In this photo, notice how much darker the gray on the right side of the room is than on the left. In the photo of the orange room, the color appears much deeper at the back wall, where it is in shadow, and less intense on the left and right walls, where more light hits.
Also, landscaping outside a window can color the light streaming through it and change how a paint looks on the wall as well. In the previous photo, where the green trees can be seen through the window, they’ve tinted the gray on the right side of the room a greener hue. See it, in the corner?
As you view the colors, make sure you consider what time of day you’ll most often be in the room. You want to like how the color looks at that time.
Place Lighting Before You Test
It’s simple, but true: It’s better to use the lighting that fits your needs than try to select your lighting to complement your paint colors. ‘You wouldn’t want to pick a lightbulb that looks good with your paint color, but you can’t read in the room,’ says Jennifer Ott, a San Francisco-based color consultant and interior designer.
Here, the overhead lighting is casting a yellow glow throughout the room, warming the color of the off-white paint toward a pale shade of honey.
Make sure your lighting is in place as you’re considering colors. They may look quite different in bright bulbs that you prefer for nighttime use — or softer yellow-hued ones, if that’s what you’re going for — than they do during daylight hours.

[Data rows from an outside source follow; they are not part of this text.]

Computed values

DFT (r2SCAN) run on wurtzite CdTe (space group P63mc), (10-10) surface, 15.8 Å film finished: mean distance to the nearest neighbour = 2.803 Å, distance between the film's outermost nuclei = 13.90 Å, shortest distance between two atoms = 2.719 Å
DFT (r2SCAN) run on Zr3AlO (space group Cmcm, no. 63), H_i^0 defect, 30-atom cell finished: density of states within about 0.4 eV of the Fermi level = 0.523 states/eV per atom
DFT-PBEsol run on Ag3PS4 (silver orthothiophosphate) (space group Pmn2_1, no. 31), I_S defect (site 2 of 3), 1 in 16 finished: net spin moment of the cell = 1 μB, largest spin moment on one atom = 0.177 μB
BLYP run on Ti4MoWP4 (space group P4/m) finished: volume = 15.0 Å³ per atom
DFT (r2SCAN) run on LaPdZn (space group Pnma, no. 62) finished: elastic Debye temperature = 163.3 K
r2SCAN+D3(BJ) run on TaNiTe2 (space group Pmna, no. 53) finished: volume = 22.4 Å³ per atom
hybrid DFT (HSE06) run on CmAs (space group Fm-3m, no. 225), (001)-oriented surface, 14.5 Å film finished: net moment = 3.50 μB per atom
r2SCAN+D3(BJ) run on SnSSe (space group P2/m, no. 10) finished: volume = 24.7 Å³ per atom
hybrid DFT (HSE06) run on Cs2SnSb2 (space group C2/c, no. 15), V_Sn^0 defect, 30-atom cell finished: mean outward shift of the defect site's first shell of neighbours = -0.572 Å, largest shift of a host atom = 0.990 Å
DFT-PBEsol run on PdAl2 (space group Fm-3m, no. 225) finished: density of states within about 0.4 eV of the Fermi level = 0.395 states/eV per atom
SCAN+rVV10 run on HfPt6Ag (space group P4/mmm, no. 123) finished: density of states within about 0.4 eV of the Fermi level = 0.720 states/eV per atom
DFT (LDA) run on Pt3Ni5 (space group C2/m, no. 12) finished: density of states within about 0.4 eV of the Fermi level = 1.578 states/eV per atom, spin polarisation near the Fermi level = -49.43 %, largest spin moment on one atom = 0.730 μB
hybrid DFT (HSE06) run on Ti2Ge (space group I4/mmm, no. 139), Sn_Ge defect, 1 in 10 finished: density of states within about 0.4 eV of the Fermi level = 0.731 states/eV per atom
rev-vdW-DF2 run on Ti4N3 (space group Cmmm, no. 65) finished: density of states within about 0.4 eV of the Fermi level = 0.502 states/eV per atom
PET-OMat-S (machine-learned potential) run on Sr2RuCuZn6 (space group C2/m) finished: energy of formation = -0.15 eV per atom
DFT-PBEsol run on BaHf4S8 (space group R-3m, no. 166), V_S^0 defect (site 1 of 2), 26-atom cell finished: density of states within about 0.4 eV of the Fermi level = 0.445 states/eV per atom
HSE06+D3(BJ) run on γ-indium(II) selenide, Ir_Se defect (site 1 of 2), 12.5% Ir finished: calculated widest gap near the Fermi level = 0.343 eV, calculated gap between filled and empty levels = 0.000 eV [observed: undoped InSe (rhombohedral, R3m): band gap = 1.32 eV (indirect)]
hybrid DFT (HSE06) run on Fe2Te3Se (space group Pm, no. 6), V_Se^0 defect, 24-atom cell finished: mean outward shift of the defect site's first shell of neighbours = 0.111 Å, largest shift of a host atom = 0.228 Å
rVV10 run on WMo3N2 (space group P-4m2, no. 115), Mo_W^0 defect, 24-atom cell finished: density of states within about 0.4 eV of the Fermi level = 0.616 states/eV per atom
DFT-PBEsol run on NaRuF6 (space group R-3, no. 148), Fe_Ru defect, 1 in 4 (remark: doubtful) finished: net spin moment of the cell = 12 μB, largest spin moment on one atom = 2.178 μB
r2SCAN+D3(BJ)-ATM run on A15 Mo3Sn (space group Pm-3n, no. 223) finished: density of states within about 0.4 eV of the Fermi level = 0.559 states/eV per atom
DFT (r2SCAN) run on Cu2GeS3 (copper germanium sulphide) (space group Cmc2_1, no. 36) finished: volume = 18.3 Å³ per atom
DFT (r2SCAN) run on LaScCu4 (space group P6/mmm), (10-10) surface, 3.7 Å film finished: calculated band gap = 0.00 eV
Stillinger-Weber (force field) run on Hg2Zn3Se3Te2 (space group Cm, no. 8) (remark: without LO-TO splitting) finished: top optical phonon = 310 cm⁻¹
DFT-PBEsol run on MgAl2B6, (10-10) film, about 14 Å thick ({11-20} on the underlying hexagonal axes), with Ga for the outermost Al finished: work function = 4.85 eV
SevenNet-0+D3(BJ) (machine-learned potential) run on Sc2Se3 (space group R-3m), sheet, 3 layers finished: cleavage energy = 0.40 J/m²
DFT-PBEsol run on Ca5Ga2N4 (space group P2_1/c, no. 14), Mg_Ca defect (site 3 of 3), 1 in 20 finished: substitution energy = 0.86 eV
HISS run on SrZrO3 (strontium zirconium trioxide) (space group Pnma, no. 62), Pb_Zr defect, 1 in 8 finished: calculated widest gap near the Fermi level = 5.414 eV, calculated gap between filled and empty levels = 5.414 eV
hybrid DFT (HSE06) run on Pd2Au2Bi, (100) film, about 14 Å thick (on the ordered crystal's own axes), with Ag for the outermost Au finished: calculated band gap = 0.00 eV
r2SCAN+D3(BJ) run on Sn3ZnO4 (space group Amm2), sheet, 1 layer finished: energy of formation = -1.25 eV per atom
DFT (r2SCAN) run on CuAl2-type AgIn2, W_Ag defect, 1 in 8 finished: lattice constant a = 6.889 Å, lattice constant c = 5.630 Å, mean distance from the doped site to its 10 nearest neighbours = 2.881 Å, change in volume per atom = -0.593 %
HSE12s run on SrAg2Al2 (space group P4/nmm, no. 129), (110)-oriented surface, 4.4 Å film finished: calculated band gap = 0.00 eV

Having the right fixtures and bulbs in place can help you decide which shades will work for you.
If you’re not yet sure what lighting you prefer, you can use the time examining your samples to experiment. ‘Even changing out lightbulbs is a good thing to do,’ says Carl Mattison, an interior designer in Atlanta. ‘Like any color in the world — just like your eyes or your hair or your skin tone — things will change in different light.’
Here, the yellow light from the chandelier and sconces warms up the cooler white of the walls.